Sauté for just 1-2 minutes until the chicken absorbs some of the sauce. You can sprinkle sesame seeds on top for an authentic restaurant-style look.
And just like that, your Dragon Chicken is ready to serve!
Serving Ideas:
- Serve hot with garlic naan, fried rice, or plain white rice.
- Pairs beautifully with a cold soft drink or lime soda.
- Great as a starter for dinner parties or weekend treats.
Tips to Get It Just Right

- Don’t skip the marination – it adds flavor and makes the chicken juicy.
- Use boneless chicken for best texture.
- Use freshly chopped garlic and green chilies for a fresh, zesty kick.
- Adjust chili levels based on your spice tolerance.
Why I Keep Making This Again and Again
Every time I serve this Dragon Chicken, I see plates getting wiped clean. The balance of flavor, the vibrant color, and the sheer joy of biting into that juicy chicken coated in hot, tangy sauce… it’s unbeatable.

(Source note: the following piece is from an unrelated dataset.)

-1.084], [-4.336, 4.599, -1.084], [0.0, 4.599, -1.084], [2.168, 3.066, -1.084], [-2.168, 3.066, -1.084], [-2.168, 9.198, -1.084], [2.168, 9.198, -1.084], [2.168, 1.533, 1.084], [-2.168, 1.533, 1.084], [-2.168, 7.665, 1.084], [2.168, 7.665, 1.084], [4.336, 6.132, 1.084], [0.0, 6.132, 1.084], [-8.672, 6.132, 1.084], [-4.336, 6.132, 1.084], [4.336, 4.599, 3.252], [0.0, 4.599, 3.252], [0.0, 10.731, 3.252], [-4.336, 4.599, 3.252], [-2.168, 3.066, 3.252], [2.168, 9.198, 3.252], [2.168, 3.066, 3.252], [-2.168, 9.198, 3.252], [-2.168, 1.533, 5.42], [2.168, 7.665, 5.42], [2.168, 1.533, 5.42], [-2.168, 7.665, 5.42], [0.0, 6.132, 5.42], [-4.336, 6.132, 5.42], [4.336, 6.132, 5.42], [0.0, 0.0, 5.42], [-2.174, 3.105, 7.51], [2.117, 9.224, 7.53], [2.183, 3.102, 7.587], [-2.122, 9.201, 7.606], [-4.34, 4.671, 7.605], [4.352, 4.665, 7.612], [-0.0, 4.628, 7.623], [-0.016, 10.885, 7.773], [6.325, 7.786, 9.728], [4.18, 6.22, 9.876], [-2.231, 7.772, 9.907], [2.212, 8.048, 9.961], [-6.39, 5.026, 10.013], [2.334, 2.021, 10.039], [-3.173, 5.078, 10.205], [-0.597, 5.392, 10.189], [6.543, 4.735, 10.642], [2.288, 4.781, 11.519], [-0.166, 1.868, 11.683], [4.555, 8.9, 12.086], [-0.068, 7.833, 11.998], [0.251, 11.215, 12.116], [-4.326, 7.361, 12.267], [-5.962, 4.935, 13.263], [2.399, 7.103, 13.46], [-2.099, 5.34, 13.296], [7.063, 6.304, 13.57], [5.318, 3.779, 13.647], [1.502, 2.957, 13.918], [-0.552, 9.898, 14.037], [-1.563, 2.843, 14.909], [-7.832, 6.316, 15.246], [4.608, 6.395, 15.191], [-1.813, 7.549, 15.27], [0.99, 5.524, 15.681], [-4.308, 5.419, 15.886], [1.787, 9.077, 15.85], [3.59, 2.923, 16.13], [-1.803, 10.445, 16.55], [-3.743, 2.696, 16.707], [0.531, 2.802, 16.904], [7.067, 7.336, 18.281], [3.512, 6.935, 18.347], [-6.742, 6.996, 18.487], [-3.395, 7.438, 18.458], [0.032, 7.525, 18.246], [-1.522, 4.582, 18.146], [-4.758, 3.964, 19.068], [1.961, 4.156, 18.943], [5.431, 4.366, 19.578], [0.27, 10.528, 18.898]]}}, {"contact_face": "(0001)", "contact_strains_percent": [-1.2, -3.2], "area_angstrom2": 106.4, "formula": "Er51Ga52Sb55", "electron_barrier_eV": 0.33, "hole_barrier_eV": 0.21, "interface_energy_J_per_m2": -2.45, "rough_electron_barriers_at_the_semiconductors_upper_and_lower_faces_from_the_field_in_its_middle_eV": [0.1, 0.55], "depth_of_the_deepest_atom_whose_bonding_differs_from_the_bulks_angstrom": 4.3, "k_mesh": [4, 2, 1], "largest_force_eV_per_angstrom": 0.077, "relaxation_settled": true, "thickest_mixed_layer_angstrom": 6.7, "contact_atoms": 51, "contact_atoms_over_3.6_angstrom_from_the_semiconductors": 10, "structure_from_the_learned_potential": {"lattice_angstrom": [[0.0, 6.132, 0.0], [-17.344, 0.0, 0.0], [0.634, 0.15, 42.437]], "species": ["Er", "Er", "Er", "Er", "Er", "Er", "Er", "Er", "Er", "Er", "Ga", "Sb", "Sb", "Ga", "Ga", "Sb", "Sb", "Er", "Er", "Er", "Er", "Ga", "Er", "Er", "Sb", "Sb", "Ga", "Sb", "Sb", "Sb", "Sb", "Er", "Ga", "Er", "Er", "Ga", "Ga", "Er", "Ga", "Ga", "Sb", "Sb", "Ga", "Sb", "Ga", "Sb", "Sb", "Sb", "Sb", "Sb", "Ga", "Ga", "Ga", "Ga", "Sb", "Sb", "Sb", "Sb", "Ga", "Ga", "Ga", "Ga", "Sb", "Sb", "Sb", "Sb", "Ga", "Ga", "Ga", "Ga", "Sb", "Sb", "Sb", "Sb", "Ga", "Ga", "Ga", "Ga", "Sb", "Sb", "Sb", "Sb", "Ga", "Ga", "Ga", "Ga", "Sb", "Sb", "Sb", "Sb", "Ga", "Ga", "Ga", "Ga", "Ga", "Sb", "Sb", "Sb", "Ga", "Ga", "Sb", "Ga", "Ga", "Ga", "Ga", "Sb", "Sb", "Sb", "Sb", "Ga", "Er", "Ga", "Sb", "Sb", "Er", "Er", "Er", "Er", "Ga", "Sb", "Ga", "Sb", "Er", "Sb", "Ga", "Er", "Sb", "Er", "Er", "Er", "Er", "Sb", "Ga", "Sb", "Sb", "Ga", "Ga", "Ga", "Er", "Er", "Er", "Er", "Er", "Er", "Er", "Er", "Er", "Er", "Er", "Er", "Er", "Er", "Er", "Er", "Er", "Er", "Er", "Er"], "cartesian_positions_angstrom": [[-14.644, 0.66, -17.235], [0.423, 4.047, -17.455], [-4.092, 0.261, -17.23], [-3.068, 3.391, -17.282], [-11.266, 0.782, -17.049], [-7.751, 0.686, -16.58], [-0.686, 0.924, -17.292], [-6.43, 3.762, -16.842], [-13.48, 3.806, -16.934], [-9.868, 3.872, -15.982], [-1.73, 5.174, -15.39], [-16.05, 2.329, -15.084], [-4.73, 1.999, -14.827], [-12.626, 5.589, -14.707], [-9.92, 0.652, -14.354], [-12.106, 2.584, -14.491], [-7.694, 4.793, -14.065], [-16.2, 5.436, -14.248], [-4.503, 4.998, -13.661], [-7.224, 1.797, -13.037], [-1.643, 2.131, -13.881], [-1.578, 5.118, -12.923], [-10.664, 4.35, -12.278], [-14.381, 2.966, -12.567], [-13.825, -0.088, -12.162], [-9.871, 1.285, -11.615], [-7.754, 4.486, -11.251], [0.205, 3.506, -11.445], [-5.338, 3.15, -10.996], [-5.611, 0.098, -10.925], [-2.467, 0.789, -11.19], [-16.674, 0.334, -10.459], [-12.655, 4.565, -9.93], [-12.49, 1.583, -9.964], [-2.549, 4.016, -10.031], [-9.64, 5.156, -9.673], [-15.127, 3.812, -9.338], [-6.251, 4.627, -8.325], [-3.869, 6.101, -7.84], [-17.451, 5.846, -7.782], [-1.997, 1.836, -7.737], [-15.16, 1.54, -7.744], [-12.948, 5.986, -7.67], [-6.404, 1.58, -7.648], [-8.72, 0.106, -7.575], [-10.781, 1.683, -7.577], [-13.008, 4.599, -5.42], [-8.672, 4.599, -5.42], [-4.336, 4.599, -5.42], [0.0, 4.599, -5.42], [-10.84, 3.066, -5.42], [-6.504, 3.066, -5.42], [-2.168, 3.066, -5.42], [-15.176, 3.066, -5.42], [-10.84, 1.533, -3.252], [-6.504, 1.533, -3.252], [-2.168, 1.533, -3.252], [-15.176, 1.533, -3.252], [-8.672, 0.0, -3.252], [-4.336, 0.0, -3.252], [0.0, 0.0, -3.252], [-13.008, 0.0, -3.252], [-8.672, 4.599, -1.084], [-4.336, 4.599, -1.084], [0.0, 4.599, -1.084], [-13.008, 4.599, -1.084], [-6.504, 3.066, -1.084], [-2.168, 3.066, -1.084], [-15.176, 3.066, -1.084], [-10.84, 3.066, -1.084], [-6.504, 1.533, 1.084], [-2.168, 1.533, 1.084], [-15.176, 1.533, 1.084], [-10.84, 1.533, 1.084], [-4.336, 0.0, 1.084], [0.0, 0.0, 1.084], [-13.008, 0.0, 1.084], [-8.672, 0.0, 1.084], [-4.336, 4.599, 3.252], [0.0, 4.599, 3.252], [-13.008, 4.599, 3.252], [-8.672, 4.599, 3.252], [-2.168, 3.066, 3.252], [-15.176, 3.066, 3.252], [-10.84, 3.066, 3.252], [-6.504, 3.066, 3.252], [-2.168, 1.533, 5.42], [-15.176, 1.533, 5.42], [-10.84, 1.533, 5.42], [-6.504, 1.533, 5.42], [0.0, 0.0, 5.42], [-13.008, 0.0, 5.42], [-8.672, 0.0, 5.42], [-4.336, 0.0, 5.42], [-2.172, 3.155, 7.485], [-17.298, 4.572, 7.517], [-4.361, 4.606, 7.548], [-8.717, 4.532, 7.588], [-15.076, 3.016, 7.592], [-6.519, 3.042, 7.626], [-12.965, 4.628, 7.711], [-10.886, 2.94, 7.727], [-4.281, 0.022, 9.648], [-0.341, 6.113, 9.605], [-8.638, 6.03, 9.728], [-2.245, 1.83, 9.736], [-6.465, 1.576, 9.844], [-15.18, 1.49, 9.8], [-10.854, 1.536, 10.092], [-12.836, 5.728, 10.247], [-15.473, 4.491, 10.775], [-0.986, 4.288, 11.32], [-8.067, 4.594, 11.96], [-3.624, 4.927, 11.932], [-0.152, 1.573, 12.062], [-8.506, 1.519, 12.269], [-4.349, 1.964, 12.245], [-13.349, 1.717, 12.402], [-6.091, 5.95, 13.353], [-15.5, 5.92, 13.506], [-15.629, 3.185, 13.578], [-11.421, 3.825, 14.266], [-1.25, 4.535, 14.272], [-2.172, 1.476, 14.408], [-5.416, 3.891, 14.685], [-8.396, 4.19, 14.975], [-8.091, 1.091, 15.368], [-11.052, 1.027, 15.776], [-14.019, 4.355, 15.832], [-5.047, 1.264, 15.89], [-16.684, 1.506, 15.819], [-3.646, 4.558, 16.641], [-11.001, 4.181, 17.061], [-13.845, 1.214, 16.88], [-16.965, 4.571, 16.867], [-2.12, 2.249, 17.052], [-6.4, 3.708, 17.337], [-8.992, 2.56, 17.554], [-8.664, 5.693, 18.32], [-1.821, 5.93, 18.723], [-12.154, 5.896, 19.122], [-3.857, 2.812, 19.317], [-5.316, 5.854, 19.2], [-15.615, 6.015, 19.18], [-10.404, 2.701, 19.984], [-13.809, 2.958, 19.393], [-0.142, 2.824, 19.346], [-7.157, 2.748, 20.049], [-5.134, 2.227, 22.729], [-3.571, 5.148, 21.929], [-8.664, 2.645, 23.259], [-7.023, 5.58, 22.355], [-12.278, 2.235, 22.568], [-10.405, 5.528, 22.158], [-15.67, 2.07, 22.228], [-13.961, 5.189, 22.177], [-1.811, 1.991, 22.163], [-0.195, 5.143, 21.985]]}, "structure_relaxed_in_r2scan": {"lattice_angstrom": [[0.0, 6.132, 0.0], [-17.344, 0.0, 0.0], [0.709, 0.082, 41.979]], "species": ["Er", "Er", "Er", "Er", "Er", "Er", "Er", "Er", "Er", "Er", "Ga", "Sb", "Sb", "Ga", "Ga", "Sb", "Sb", "Er", "Er", "Er", "Er", "Ga", "Er", "Er", "Sb", "Sb", "Ga", "Sb", "Sb", "Sb", "Sb", "Er", "Ga", "Er", "Er", "Ga", "Ga", "Er", "Ga", "Ga", "Sb", "Sb", "Ga", "Sb", "Ga", "Sb", "Sb", "Sb", "Sb", "Sb", "Ga", "Ga", "Ga", "Ga", "Sb", "Sb", "Sb", "Sb", "Ga", "Ga", "Ga", "Ga", "Sb", "Sb", "Sb", "Sb", "Ga", "Ga", "Ga", "Ga", "Sb", "Sb", "Sb", "Sb", "Ga", "Ga", "Ga", "Ga", "Sb", "Sb", "Sb", "Sb", "Ga", "Ga", "Ga", "Ga", "Sb", "Sb", "Sb", "Sb", "Ga", "Ga", "Ga", "Ga", "Ga", "Sb", "Sb", "Sb", "Ga", "Ga", "Sb", "Ga", "Ga", "Ga", "Ga", "Sb", "Sb", "Sb", "Sb", "Ga", "Er", "Ga", "Sb", "Sb", "Er", "Er", "Er", "Er", "Ga", "Sb", "Ga", "Sb", "Er", "Sb", "Ga", "Er", "Sb", "Er", "Er", "Er", "Er", "Sb", "Ga", "Sb", "Sb", "Ga", "Ga", "Ga", "Er", "Er", "Er", "Er", "Er", "Er", "Er", "Er", "Er", "Er", "Er", "Er", "Er", "Er", "Er", "Er", "Er", "Er", "Er", "Er"], "cartesian_positions_angstrom": [[-14.537, 0.831, -16.788], [0.597, 3.94, -17.202], [-3.922, 0.203, -17.118], [-2.935, 3.338, -17.196], [-11.192, 0.862, -17.118], [-7.604, 0.733, -16.521], [-0.623, 0.787, -17.152], [-6.377, 3.806, -17.038], [-13.121, 3.997, -17.218], [-9.845, 4.005, -16.107], [-1.781, 5.148, -15.228], [-16.372, 2.12, -14.773], [-4.885, 1.989, -14.915], [-12.333, 5.631, -14.777], [-9.837, 0.791, -14.483], [-12.202, 2.574, -14.642], [-7.715, 4.813, -14.142], [-16.404, 5.296, -13.998], [-4.63, 4.964, -13.73], [-7.256, 1.908, -13.044], [-1.934, 1.989, -13.999], [-1.826, 4.684, -12.817], [-10.762, 4.407, -12.332], [-14.443, 2.646, -12.556], [-13.736, -0.392, -12.333], [-9.883, 1.325, -11.754], [-7.953, 5.317, -11.373], [0.282, 3.622, -11.26], [-5.372, 3.318, -11.077], [-5.478, 0.24, -10.991], [-2.15, 0.71, -11.287],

Plus, it’s one of those recipes that looks fancy but is actually very easy to make once you break it into steps.
If you’re someone who loves restaurant-style Indo-Chinese food, trust me, this one is going to be a hit!

Restaurant-Style Dragon Chicken Recipe
Ingredients
- 700 g boneless chicken cleaned and pat-dried
- 1 tbsp garlic paste
- 1 tbsp tikka masala optional
- 1/2 tbsp salt
- 1 tbsp chili flakes
- 1 tbsp coriander powder
- 1 tbsp cornflour
- 1 egg
- 2 tbsp soy sauce
- 1 tbsp red wine vinegar optional
- For Dragon Sauce:
- 2 tbsp soy sauce
- 2 tbsp tomato ketchup
- 2 tbsp red chili sauce
- 1/2 tbsp crushed black pepper
- 1.5 tbsp red chili powder
- 1 tbsp cornflour
- 1 cup water split into two 1/2 cups
- For Stir-Frying:
- 2 tbsp cooking oil or ghee
- 3-4 garlic cloves finely chopped, not paste
- 2 green chilies finely chopped
- Sesame seeds optional, for garnish
Instructions
- Mix chicken with garlic paste, tikka masala, salt, chili flakes, coriander powder, cornflour, soy sauce, vinegar, and egg. Massage well. Rest for 20 minutes.
- Combine soy sauce, ketchup, chili sauce, black pepper, red chili powder, cornflour, and water. Mix into a smooth, fiery sauce.
- Heat oil. Fry chicken pieces in batches on medium heat until golden brown. Drain on paper towels.
- Heat oil/ghee. Sauté garlic and green chilies. Add the dragon sauce and cook for 2-3 minutes until thickened.
- Toss in fried chicken. Coat evenly. Stir-fry for 1-2 minutes. Garnish with sesame seeds if desired.